I forgot to mention Lead of any battery has a chance of paying it's financial debt back.
Here's the example from earlier

Natch this wan too

1500 cycles to 80% rated capacity (LFP use 70% more often than not) 80% discharge...what...not 50%! 80%!
80% of 630Ah x 49v x 1500 cycles = 37MWh
€2663 / 37MWh = €0.07 per kWh
Utility power = 0.16 per kWh
Now you still gotta buy an inverter and a power source and switchgear and meters and control gear and pay installers so it's not gonna make ya rich.
Sure Li-ion says they can do 20 billion cycles but if you read any paper on the subject they did 20 test cycles and multiplied the answer by a billion. {usually, 300ish to be fair}....in a climate-controlled lab.
Another major (the biggest) factor why grid-tied lead batteries aren't popular is the same as transformerless inverters are taking over.
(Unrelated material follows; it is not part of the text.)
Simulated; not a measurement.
{"material": "amorphous SiO₂/largely crystalline HfO₂ with an oxide layer of 50% Lu and 50% Y", "family": "dipole layers between amorphous silica and largely crystalline hafnia", "design": {"dopant": "Lu", "codopant": "Y", "share": 50}, "added_cations_1e14_per_cm2": {"Lu": 3.63, "Y": 3.63}, "method": "Learned potentials made this structure. NEP89 quenched the two films, and PET-MAD relaxed them, and then, with every mass set to 25 u, melted the middle of the stack at 5000 K, held it at 3200 K for 4.5 ps, cooled it to 1400 K in 9 ps and then to 100 K, and relaxed it. r²SCAN at 500 eV (PAW, Γ point, dipole correction) then relaxed it for up to 12 steps, towards 0.12 eV/Å. Atoms tagged 0 stayed where the potentials put them, and those tagged 2 moved as one body. The undoped stacks' and crystalline oxides' values were calculated beforehand in the DFT code, with the same PAW files. A threshold shift is the vacuum step of a blank, which is the same stack with a layer of HfO₂, less this stack's.", "check_against_measurements": "This method missed its check: for six elements, differences between mean shifts were 0.32 V off, where 0.25 was allowed and predicting no change gives 0.44. That supports a large change's direction, and not its size. The other quantities are unchecked. No measured shift was compared for Lu. Measured with Y alone, in other stacks: −0.14 V for 0.1 nm of its oxide, and −0.22 V for 0.7 nm (Zheng et al., IEEE Transactions on Electron Devices, 2022).", "limits": "There is no silicon channel, gate metal or fixed charge, and the layer was put at the interface by hand. The potentials have no explicit long-range electrostatics. PET-MAD's energies favour large dipoles more than r²SCAN's do, so it probably exaggerates differences between layers. The slab's free faces can set its gap. The melt's height is fixed by an assumed volume for each oxide, which the added thickness mostly repeats.", "note": "This is one small glass. Its step scatters from glass to glass by 0.6 to 1.2 V, depending on the layer, so only the mean of many is a prediction. A state's shares are as the DFT code divides it among the atoms, and another division would give other shares.", "zero_of_the_shifts": "The blank only adds HfO₂ to HfO₂, which should shift nothing, yet its vacuum step lies 0.26 ± 0.05 V from that of the stack with no layer, for an unknown cause. So the zero of these shifts is unsure by about that much, and those from the blank were mostly more negative than the measured ones.", "threshold_shift_of_all_cells_V": {"mean": -0.373, "standard_error": 0.077, "cells": 128, "mean_from_the_stack_with_no_layer": -0.108}, "r2SCAN": {"vacuum_step_hafnia_less_silica_eV": -1.109, "slab_gap_eV": 4.202, "highest_filled_state_shares": {"O": 0.9, "Si": 0.01, "Hf": 0.03, "Y": 0.01, "Lu": 0.05}, "lowest_empty_state_shares": {"O": 0.41, "Si": 0.0, "Hf": 0.59, "Y": 0.0, "Lu": 0.0}, "threshold_shift_V": 0.141, "largest_force_left_eV_per_angstrom": 0.337, "dopants": {"Lu": {"effective_coordination_number": 4.97, "oxygen_bond_angstrom": 2.206, "share_of_its_oxygens_on_Si": 0.43, "share_of_its_oxygens_on_Hf": 0.57}, "Y": {"effective_coordination_number": 4.94, "oxygen_bond_angstrom": 2.252, "share_of_its_oxygens_on_Si": 0.33, "share_of_its_oxygens_on_Hf": 0.61}}, "Si_O_Si_bridges": 42, "oxygens_on_one_Si": 12, "O_O_bonds": 0}, "structure_from_the_learned_potentials": {"cell_angstrom": [10.5, 10.5, 29.0], "elements": "O O O Si O O Si O O Si Si Si O O Si Si O Si O Si O Si Si Si O O Si O Si O O O Si Si O O Si O O Si O O Si O O O O O O O O O O Si O Si Si O O Si O O O O O O O O Si O O O O Hf Hf O O O O O O O O Hf Hf O O Hf O O O Hf O O O O Hf Hf O O O O Hf O Hf O O O Hf O Hf Hf O O O O O Hf Hf Hf O O O Hf Hf O O Hf O Hf O O O Hf O Hf O O O O Hf O Hf O O O Y O O O Lu O O Y O O Y Lu Lu O O O Lu Y", "tags": "01101111001111000100001000001101110101111011110100001100111001111000101021211221222121121211111111222211122221221211122112212211122222112112221111111111111111111111", "positions_angstrom": [[9.99, 1.163, 5.249], [6.813, 1.07, 10.694], [3.954, 7.956, 15.396], [6.334, 0.602, 7.039], [10.351, 8.431, 9.181], [9.486, 4.788, 11.808], [8.902, 3.373, 11.135], [0.143, 9.554, 11.538], [8.33, 4.993, 7.742], [7.31, 4.896, 9.006], [10.497, 1.7, 9.166], [4.489, 8.486, 9.845], [8.216, 9.2, 10.504], [10.256, 2.756, 10.413], [10.016, 8.405, 7.63], [2.273, 7.023, 6.859], [2.165, 5.665, 5.961], [8.033, 7.874, 16.313], [5.89, 4.426, 8.325], [10.462, 2.546, 6.038], [2.137, 4.033, 8.031], [7.879, 7.685, 5.816], [3.555, 4.814, 12.016], [8.198, 4.75, 6.125], [9.816, 9.944, 7.129], [5.176, 10.099, 6.487], [4.969, 8.501, 6.709], [7.59, 0.715, 6.021], [5.311, 0.546, 11.09], [7.056, 6.146, 9.991], [8.616, 7.689, 7.254], [5.323, 4.727, 11.555], [0.255, 5.753, 11.327], [9.73, 8.592, 10.651], [2.608, 6.528, 8.384], [7.896, 3.696, 9.906], [9.007, 10.452, 5.804], [3.812, 5.83, 13.274], [3.133, 4.847, 10.418], [7.795, 0.118, 9.789], [2.073, 0.667, 11.868], [3.49, 7.952, 6.265], [6.003, 6.212, 11.253], [9.916, 7.147, 11.325], [9.209, 0.771, 9.433], [3.539, 3.309, 12.637], [8.546, 9.016, 5.052], [8.011, 2.876, 12.364], [6.987, 0.029, 8.404], [0.841, 7.789, 6.908], [8.214, 6.169, 5.282], [1.482, 3.083, 5.678], [4.744, 7.127, 10.714], [0.76, 10.485, 12.7], [6.249, 7.796, 5.971], [5.566, 3.624, 6.926], [2.166, 5.182, 9.191], [6.769, 6.579, 12.644], [1.418, 0.908, 9.363], [2.477, 4.132, 6.446], [10.492, 2.224, 7.621], [5.076, 0.991, 12.614], [4.032, 1.108, 10.208], [3.005, 9.25, 9.974], [1.497, 5.395, 12.3], [5.664, 2.043, 7.239], [4.088, 3.887, 6.298], [4.992, 8.235, 8.298], [2.592, 0.335, 10.322], [6.736, 4.058, 5.878], [0.674, 5.446, 9.791], [9.41, 3.754, 5.695], [3.523, 0.387, 21.934], [8.357, 3.981, 19.655], [2.111, 5.644, 22.419], [6.821, 8.904, 16.08], [10.438, 7.99, 18.862], [8.732, 2.146, 23.898], [8.733, 9.141, 23.9], [7.335, 5.789, 20.183], [0.996, 0.395, 22.134], [6.247, 3.896, 22.134], [0.674, 9.145, 23.946], [8.492, 5.548, 13.76], [10.027, 0.394, 23.526], [0.509, 1.074, 16.93], [6.699, 4.418, 14.341], [2.112, 9.144, 22.419], [7.563, 1.925, 16.036], [8.732, 5.646, 23.901], [7.114, 4.112, 18.024], [4.471, 0.392, 19.602], [7.672, 2.187, 20.345], [7.871, 9.016, 20.361], [2.003, 3.775, 18.263], [10.157, 0.959, 13.298], [8.842, 7.276, 19.776], [10.474, 9.672, 17.688], [8.775, 7.389, 21.941], [3.482, 9.142, 23.892], [8.775, 0.39, 21.943], [0.673, 2.145, 23.947], [8.373, 0.365, 19.78], [3.299, 9.195, 19.945], [3.607, 8.625, 17.155], [6.248, 0.397, 22.133], [3.522, 3.891, 21.936], [0.994, 3.894, 22.131], [4.775, 7.394, 23.52], [5.137, 7.732, 18.445], [7.363, 9.145, 22.426], [2.11, 2.145, 22.418], [2.682, 7.136, 18.186], [5.921, 2.144, 23.947], [4.333, 10.49, 17.589], [6.353, 0.215, 19.183], [1.688, 9.118, 16.77], [4.774, 0.393, 23.519], [10.027, 3.894, 23.525], [0.851, 2.074, 18.636], [10.453, 0.341, 19.428], [0.997, 7.394, 22.133], [6.248, 7.396, 22.135], [6.309, 3.497, 16.042], [4.775, 3.894, 23.52], [5.922, 5.644, 23.948], [8.521, 10.316, 17.826], [3.344, 3.794, 19.791], [2.277, 5.671, 20.31], [7.362, 2.145, 22.425], [3.48, 2.142, 23.889], [3.482, 5.646, 23.89], [0.675, 5.643, 23.945], [10.027, 7.393, 23.525], [9.785, 5.475, 19.571], [3.702, 7.182, 19.855], [3.524, 7.39, 21.934], [5.379, 5.386, 16.49], [4.936, 2.472, 15.056], [8.772, 3.893, 21.943], [7.362, 5.645, 22.427], [5.922, 9.146, 23.947], [6.144, 5.951, 18.251], [1.473, 2.721, 14.733], [9.513, 4.103, 14.702], [9.56, 8.476, 16.145], [9.862, 1.989, 15.139], [2.097, 2.15, 20.302], [10.148, 6.566, 13.904], [4.559, 2.342, 19.295], [5.314, 6.536, 14.594], [4.725, 5.341, 19.528], [1.289, 6.006, 16.038], [3.125, 1.634, 13.936], [7.892, 7.171, 17.848], [1.576, 9.777, 13.895], [1.019, 5.817, 18.199], [5.927, 3.007, 12.866], [6.58, 0.227, 17.019], [7.698, 6.674, 15.262], [9.69, 2.988, 18.606], [5.444, 9.487, 10.696], [1.065, 4.764, 14.387], [1.019, 7.935, 14.994]]}, "structure_after_r2SCAN": {"cell_angstrom": [10.5, 10.5, 29.0], "elements": "O O O Si O O Si O O Si Si Si O O Si Si O Si O Si O Si Si Si O O Si O Si O O O Si Si O O Si O O Si O O Si O O O O O O O O O O Si O Si Si O O Si O O O O O O O O Si O O O O Hf Hf O O O O O O O O Hf Hf O O Hf O O O Hf O O O O Hf Hf O O O O Hf O Hf O O O Hf O Hf Hf O O O O O Hf Hf Hf O O O Hf Hf O O Hf O Hf O O O Hf O Hf O O O O Hf O Hf O O O Y O O O Lu O O Y O O Y Lu Lu O O O Lu Y", "tags": "01101111001111000100001000001101110101111011110100001100111001111000101021211221222121121211111111222211122221221211122112212211122222112112221111111111111111111111", "positions_angstrom": [[9.99, 1.163, 5.249], [6.725, 1.122, 10.683], [3.85, 8.06, 14.982], [6.334, 0.602, 7.039], [10.341, 8.542, 9.178], [9.497, 4.808, 11.745], [9.002, 3.371, 11.097], [0.244, 9.307, 11.635], [8.33, 4.993, 7.742], [7.31, 4.896, 9.006], [10.529, 1.716, 9.142], [4.448, 8.454, 9.811], [8.212, 9.358, 10.561], [10.37, 2.806, 10.361], [10.016, 8.405, 7.63], [2.273, 7.023, 6.859], [2.165, 5.665, 5.961], [7.989, 8.147, 15.95], [5.89, 4.426, 8.325], [10.462, 2.546, 6.038], [2.137, 4.033, 8.031], [7.879, 7.685, 5.816], [3.887, 4.587, 11.825], [8.198, 4.75, 6.125], [9.816, 9.944, 7.129], [5.176, 10.099, 6.487], [4.969, 8.501, 6.709], [7.59, 0.715, 6.021], [5.267, 0.458, 11.063], [7.072, 6.232, 9.869], [8.616, 7.689, 7.254], [5.507, 4.692, 11.351], [0.11, 5.92, 11.174], [9.667, 8.643, 10.635], [2.608, 6.528, 8.384], [7.921, 3.722, 9.933], [9.007, 10.452, 5.804], [3.784, 5.567, 13.113], [3.05, 4.733, 10.429], [7.775, 0.22, 9.791], [2.022, 0.74, 11.657], [3.49, 7.952, 6.265], [6.014, 6.259, 11.108], [9.523, 7.121, 11.084], [9.185, 0.881, 9.449], [3.903, 3.076, 12.38], [8.546, 9.016, 5.052], [8.224, 2.726, 12.331], [6.987, 0.029, 8.404], [0.841, 7.789, 6.908], [8.214, 6.169, 5.282], [1.482, 3.083, 5.678], [4.666, 7.06, 10.629], [0.804, 10.542, 12.558], [6.249, 7.796, 5.971], [5.566, 3.624, 6.926], [2.128, 5.184, 9.187], [6.676, 6.706, 12.504], [1.419, 0.854, 9.209], [2.477, 4.132, 6.446], [10.492, 2.224, 7.621], [5.067, 0.779, 12.617], [4.056, 1.044, 10.113], [2.98, 9.223, 9.902], [1.327, 5.968, 12.176], [5.664, 2.043, 7.239], [4.088, 3.887, 6.298], [4.992, 8.235, 8.298], [2.594, 0.319, 10.181], [6.736, 4.058, 5.878], [0.611, 5.489, 9.689], [9.41, 3.754, 5.695], [3.706, 0.565, 21.456], [8.58, 4.226, 19.191], [2.294, 5.821, 21.94], [6.799, 9.185, 15.655], [10.483, 8.371, 18.483], [8.915, 2.323, 23.42], [8.917, 9.319, 23.421], [7.483, 5.968, 19.732], [1.179, 0.572, 21.655], [6.43, 4.073, 21.656], [0.857, 9.322, 23.467], [8.438, 5.739, 13.607], [10.211, 0.571, 23.047], [0.587, 1.319, 16.461], [6.637, 4.46, 14.1], [2.295, 9.321, 21.941], [7.64, 2.16, 15.664], [8.916, 5.823, 23.422], [7.322, 4.393, 17.582], [4.361, 0.717, 19.119], [7.856, 2.43, 19.834], [7.896, 9.209, 19.906], [2.245, 3.926, 17.795], [10.084, 0.92, 13.034], [8.961, 7.536, 19.343], [10.446, 9.933, 17.222], [8.958, 7.566, 21.463], [3.665, 9.319, 23.414], [8.959, 0.567, 21.464], [0.856, 2.322, 23.468], [8.323, 0.551, 19.288], [3.333, 9.403, 19.512], [3.564, 8.799, 16.732], [6.431, 0.574, 21.655], [3.705, 4.069, 21.457], [1.177, 4.071, 21.652], [4.958, 7.571, 23.042], [5.149, 7.917, 17.944], [7.546, 9.322, 21.948], [2.293, 2.322, 21.94], [2.653, 7.334, 17.782], [6.104, 2.322, 23.469], [4.219, 10.704, 17.141], [6.272, 0.438, 18.765], [1.663, 9.308, 16.386], [4.958, 0.57, 23.041], [10.211, 4.071, 23.046], [0.998, 2.268, 18.142], [10.423, 0.696, 18.938], [1.18, 7.571, 21.654], [6.432, 7.573, 21.657], [6.289, 3.64, 15.858], [4.958, 4.071, 23.041], [6.105, 5.821, 23.469], [8.475, 10.612, 17.348], [3.585, 3.977, 19.285], [2.418, 5.803, 19.843], [7.545, 2.323, 21.947], [3.663, 2.32, 23.411], [3.665, 5.823, 23.412], [0.858, 5.82, 23.467], [10.21, 7.571, 23.046], [9.944, 5.785, 19.226], [3.76, 7.382, 19.381], [3.707, 7.567, 21.456], [5.307, 5.473, 16.241], [5.043, 2.314, 14.995], [8.956, 4.07, 21.464], [7.546, 5.822, 21.949], [6.105, 9.324, 23.468], [6.263, 6.184, 17.874], [1.486, 2.883, 14.221], [9.538, 4.341, 14.508], [9.52, 8.714, 15.741], [9.801, 2.197, 14.724], [2.479, 2.168, 19.737], [9.943, 6.869, 13.746], [4.814, 2.655, 18.544], [5.222, 6.576, 14.346], [4.886, 5.586, 19.176], [1.348, 6.184, 15.657], [3.143, 1.587, 13.861], [7.916, 7.501, 17.502], [1.747, 10.067, 13.786], [1.12, 5.844, 17.799], [6.112, 2.759, 12.801], [6.466, 0.51, 16.552], [7.533, 6.829, 15.084], [10.046, 3.506, 18.067], [5.443, 9.41, 10.664], [1.08, 4.941, 14.033], [1.034, 8.089, 14.618]]}, "run_times": ["melt and quench of 2 cells with the learned potential PET-MAD, 64 runs (164 atoms): 2,047 to 5,212 s each on 4 vCPUs (AMD EPYC, Intel Xeon).", "r²SCAN relaxation, 128 runs (164 atoms): 135 to 1,045 s each on 16 vCPUs (AMD EPYC, Intel Xeon).", "HSE06 single point, 4 runs (164 atoms): 810 to 1,024 s each on 16 vCPUs (Intel Xeon)."]}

Manufacturers don't want to pay to ship the weight and installers don't want to lift them.
They say a TL inverter is more efficient....er well a TL inverter is 5% more efficient...but transformer inverters live an average 5 years longer...so er...anyone good at maths?
My SB1700 transformer GTI was £50....someone threw it out for "an upgrade".
I believe you can also use rainwater as an electrolyte. You can resistance check the purity.
Air con. naturally discharges distilled water too.
The topping up water must be purified. The water used to refill the batteries must have a conductance of not more than 30 μS/ cm.